● **What is needed**: What do the lines from the top of the data through the line with "0.2 eV) 0.473" say? Quote them exactly and include both ends.

● **Source data**:
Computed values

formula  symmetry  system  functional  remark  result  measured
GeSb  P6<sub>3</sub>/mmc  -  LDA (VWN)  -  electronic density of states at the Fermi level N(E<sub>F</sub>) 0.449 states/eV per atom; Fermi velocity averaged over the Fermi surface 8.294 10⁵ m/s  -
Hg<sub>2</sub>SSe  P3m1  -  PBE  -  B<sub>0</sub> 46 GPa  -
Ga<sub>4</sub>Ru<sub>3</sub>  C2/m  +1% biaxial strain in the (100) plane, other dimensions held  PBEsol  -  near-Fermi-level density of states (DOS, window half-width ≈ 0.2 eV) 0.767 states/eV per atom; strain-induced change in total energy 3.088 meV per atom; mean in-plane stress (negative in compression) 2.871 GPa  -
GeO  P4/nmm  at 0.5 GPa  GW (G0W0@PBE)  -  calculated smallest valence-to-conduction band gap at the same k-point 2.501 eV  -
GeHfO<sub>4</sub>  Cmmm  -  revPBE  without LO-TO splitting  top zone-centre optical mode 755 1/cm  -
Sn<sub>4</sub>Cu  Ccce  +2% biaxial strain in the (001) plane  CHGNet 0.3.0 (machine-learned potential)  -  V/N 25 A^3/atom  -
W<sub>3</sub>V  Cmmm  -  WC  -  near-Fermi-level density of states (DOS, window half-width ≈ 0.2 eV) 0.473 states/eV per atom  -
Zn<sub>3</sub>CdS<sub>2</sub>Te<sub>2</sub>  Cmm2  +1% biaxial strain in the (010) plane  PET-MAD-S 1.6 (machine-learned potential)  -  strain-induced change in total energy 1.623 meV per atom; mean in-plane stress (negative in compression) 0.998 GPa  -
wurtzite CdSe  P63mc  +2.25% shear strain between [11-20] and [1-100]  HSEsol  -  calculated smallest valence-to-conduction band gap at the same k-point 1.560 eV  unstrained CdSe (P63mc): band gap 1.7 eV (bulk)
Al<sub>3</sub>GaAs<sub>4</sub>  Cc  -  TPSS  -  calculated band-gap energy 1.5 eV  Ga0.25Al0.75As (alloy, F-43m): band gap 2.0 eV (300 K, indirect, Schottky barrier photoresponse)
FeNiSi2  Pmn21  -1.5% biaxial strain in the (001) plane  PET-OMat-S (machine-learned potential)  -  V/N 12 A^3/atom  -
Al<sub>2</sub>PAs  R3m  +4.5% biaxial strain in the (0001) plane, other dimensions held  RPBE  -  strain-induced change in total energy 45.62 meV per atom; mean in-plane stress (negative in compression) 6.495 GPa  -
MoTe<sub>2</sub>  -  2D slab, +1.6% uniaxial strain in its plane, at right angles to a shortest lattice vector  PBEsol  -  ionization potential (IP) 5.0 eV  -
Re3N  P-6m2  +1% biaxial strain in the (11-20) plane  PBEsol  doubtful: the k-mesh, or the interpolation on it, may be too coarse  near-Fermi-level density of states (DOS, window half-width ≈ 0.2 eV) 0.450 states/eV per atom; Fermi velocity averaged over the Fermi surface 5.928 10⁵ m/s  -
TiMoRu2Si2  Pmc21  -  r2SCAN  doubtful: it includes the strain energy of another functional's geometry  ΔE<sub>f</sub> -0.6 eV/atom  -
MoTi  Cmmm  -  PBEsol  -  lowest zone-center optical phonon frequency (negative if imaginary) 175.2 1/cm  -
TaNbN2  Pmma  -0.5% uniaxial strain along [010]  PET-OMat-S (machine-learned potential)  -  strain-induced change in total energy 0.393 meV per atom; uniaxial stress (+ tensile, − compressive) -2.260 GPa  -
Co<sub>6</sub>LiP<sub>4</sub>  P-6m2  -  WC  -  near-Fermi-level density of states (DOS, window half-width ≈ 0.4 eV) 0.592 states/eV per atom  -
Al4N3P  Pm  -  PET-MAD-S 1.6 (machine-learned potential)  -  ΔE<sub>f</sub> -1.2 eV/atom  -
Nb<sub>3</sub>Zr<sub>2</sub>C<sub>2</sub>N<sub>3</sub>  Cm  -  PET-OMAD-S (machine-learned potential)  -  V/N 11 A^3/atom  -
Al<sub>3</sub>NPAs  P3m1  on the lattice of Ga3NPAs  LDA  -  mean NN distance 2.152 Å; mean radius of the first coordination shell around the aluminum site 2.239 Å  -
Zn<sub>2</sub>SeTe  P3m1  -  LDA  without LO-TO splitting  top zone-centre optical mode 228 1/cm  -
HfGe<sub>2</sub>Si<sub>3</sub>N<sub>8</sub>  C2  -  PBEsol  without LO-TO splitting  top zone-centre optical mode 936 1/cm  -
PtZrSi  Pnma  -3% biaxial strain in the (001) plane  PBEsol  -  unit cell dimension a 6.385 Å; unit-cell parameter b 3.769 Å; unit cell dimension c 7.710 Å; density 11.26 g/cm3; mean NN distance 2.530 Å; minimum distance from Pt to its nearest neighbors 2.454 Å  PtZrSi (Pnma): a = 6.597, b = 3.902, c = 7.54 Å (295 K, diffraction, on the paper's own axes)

● **Exercise answer**:
Computed values

formula  symmetry  system  functional  remark  result  measured
GeSb  P6<sub>3</sub>/mmc  -  LDA (VWN)  -  electronic density of states at the Fermi level N(E<sub>F</sub>) 0.449 states/eV per atom; Fermi velocity averaged over the Fermi surface 8.294 10⁵ m/s  -
Hg<sub>2</sub>SSe  P3m1  -  PBE  -  B<sub>0</sub> 46 GPa  -
Ga<sub>4</sub>Ru<sub>3</sub>  C2/m  +1% biaxial strain in the (100) plane, other dimensions held  PBEsol  -  near-Fermi-level density of states (DOS, window half-width ≈ 0.2 eV) 0.767 states/eV per atom; strain-induced change in total energy 3.088 meV per atom; mean in-plane stress (negative in compression) 2.871 GPa  -
GeO  P4/nmm  at 0.5 GPa  GW (G0W0@PBE)  -  calculated smallest valence-to-conduction band gap at the same k-point 2.501 eV  -
GeHfO<sub>4</sub>  Cmmm  -  revPBE  without LO-TO splitting  top zone-centre optical mode 755 1/cm  -
Sn<sub>4</sub>Cu  Ccce  +2% biaxial strain in the (001) plane  CHGNet 0.3.0 (machine-learned potential)  -  V/N 25 A^3/atom  -
W<sub>3</sub>V  Cmmm  -  WC  -  near-Fermi-level density of states (DOS, window half-width ≈ 0.2 eV) 0.473 states/eV per atom  -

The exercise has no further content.